Monday, 26 January 2009

The secret of comedy...

...dear boy, is timing.
And of largesse, it would seem.
In the normal course of events, riding into town with a wheelbarrow full of cash to help restore the historic features of vernacular buildings would be seen as a pretty nice thing to do. OK, it might not make auburn-haired temptresses swoon at your feet, but it should make you rather more popular than the night-soil man.
But that's the normal course of events, and not events as manifested through the prism of a national assembly and the EU, and launched at precisely the moment when economic confidence and the will on the part of punters to invest in such things has gone through the parquet.
So I find myself in the odd position of having money to give away and yet no-one's queuing up to take it. All I get are rather suspicious looks.
The problem is that the cash in question is grant money that needs to be match-funded. Nasty plastic windows? You really need some nice timber windows instead. One snag. You need to fill in a nine-page form, seek three tenders, get planning permission, be granted a unique case number by the national assembly and have the work done and signed off in three months. Just enough time for the pigs to get their pilot's licence, I would have thought, given the way things work in these parts.
Oh, and you've got to pay 20 per cent of the cost.
Normally the 20 per cent wouldn't be too much of an issue, but two things have thrown a spanner in the works. One is Joe Sixpack defaulting on his tar-paper shack and sending the world's banks into meltdown, and the other is the fact that the areas I'm targeting have just been blitzed by a uPVC window company practically giving away their shite on the never-never. Walking down the road is a depressing experience - every other house has brand new plastic windows, many of them still with the paper protective tape round the frames. And, understandably, the owners aren't too gruntled at the prospect of forking out to replace the windows they've already bought and will be paying off over the next ten years.

Thursday, 22 January 2009


Still just to the east of Herts.
But anyway.
I was struck by a post on the Period Property forum in which someone made much of their professional work on a house near Birmingham. To me the place looked absolutely bloody awful - a weird mix of materials left exposed inside and outside and clearly a 'renovation' rather than a sensitive repair.
Yet the website made much of their use of traditional materials, and seemed to tick many of the right boxes.

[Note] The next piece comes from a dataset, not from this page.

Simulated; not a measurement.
{"formula": "BaHgNiF6", "space_group": "P-31c", "property": "band gap", "method": {"name": "HSE06, without phonons or spin–orbit coupling, but for the values that name the coupling", "program": "dft", "known_error": "In our tests on 44 magnetic insulators of 3d metals, HSE06 missed the measured gap, mostly an edge of absorption, by 0.7 eV on average, and was usually too wide."}, "notes": ["The least direct gap is taken within one spin.", "Excitations within a partly filled d shell can absorb light far below this gap.", "That is with the moments along c, and is only an estimate, since a magnet's band edges may be other states in the two methods.", "The remaining notes are on the crystal's structure and ground state.", "r²SCAN+U can choose the wrong magnetic order, or give one to a crystal that really has none."], "caution": "The crystal's structure or ground state is in some doubt; see the notes after the results.", "structure": {"cell": {"a": 5.719, "c": 10.859}, "sites": [["Ba", "2b", 0, 0, 0], ["Hg", "2c", "1/3", "2/3", 0.25], ["Ni", "2d", "2/3", "1/3", 0.25], ["F", "12i", 0.0386, 0.3832, 0.6446]], "relaxed_in": "r²SCAN+U (U = 2.4 eV on Ni)", "starting_structure": "a calculated one from the Alexandria database"}, "values": {"band_gap_eV": 4.2, "gap_type": "between opposite spins", "valence_top_at": "L", "conduction_bottom_at": "Γ", "least_direct_gap_eV": 4.25, "least_direct_gap_at": "Γ", "band_gap_with_spin_orbit_eV": 4.17, "sizes_of_the_largest_moments_within_atomic_spheres_μB": {"Ni": 1.76}}, "ground_state": {"method": "r²SCAN+U", "program": "dft", "energy_above_hull_meV_per_atom": 55, "band_gap_eV": 3.25, "band_gap_with_spin_orbit_eV": 3.22, "magnetic_order": "ferromagnetic", "kind_of_order_is_decided_in_this_method": false}, "notes_on_the_results": {"notes": ["The valence top is in the minority spin, and the conduction bottom in the other.", "The gap with spin–orbit coupling is HSE06's, less the 0.03 eV that the coupling takes from the gap in r²SCAN+U on this structure.", "The remaining notes are on the crystal's structure and ground state.", "The magnetic order is undecided, since the lowest states are too close to rank with confidence."]}, "run_times": {"this_property": ["HSE06 single point (18 atoms, 32 k-points, spin-polarised): 53 s on 16 vCPUs (Intel Xeon)."]}}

To the casual browser it would seem that this was the 'proper' way to treat an old building.
OK, the work done was not destructive to the fabric of the building, and my gripes are largely aesthetic, but it still rankles.
And, yes, it might be that the client specifically asked for the exposed stone and brick, but if that were the case I'd be a bit embarrassed to showcase it quite so boldly, let alone pimp it on another website.
The moderation on the forum in question does seem odd - on the one hand it allows this sort of bollocks, yet it bans people who say anything remotely contentious.

Monday, 12 January 2009

Manage Blogs

At least that's what it says on the admin page. And then, in parentheses , '1 total'. As if that's meant to be some sort of reproach. How in the name of all that's sweet can anyone manage more than one? I imagine I will find it hard enough to manage this one - there will be lacunae and longeurs; times when bugger-all appears to happen. But enough of my blathering...

A sobering thought

Two Google searching equivalent to a nice cup of tea. The tea would be preferable.

A tentative toe... dipped into the waters. So, a solipsistic piece of onanism, a tree falling in the forest or just a stream consciousness punctuated by mood swings, tiredness and cheap booze; Molly Bloom with PMT? Yes. Yes. NO!

We'll just have to wait and see. Meanwhile, there are sheep to feed, silage to move and water troughs to check. Hey ho - of course he's the fucking farmer, Withnail - or has he come on holiday by mistake?

Things could prove sticky with this keyboard - it's been so sore abused that the keys stick like snot to an oven door, and typos and literals are guaranteed unless I hammer the keys with enough force. The gentle patter of touch-typing it ain't

So there you are. Like most losses of virginity, vastly over-rated. Not as sticky as some, however.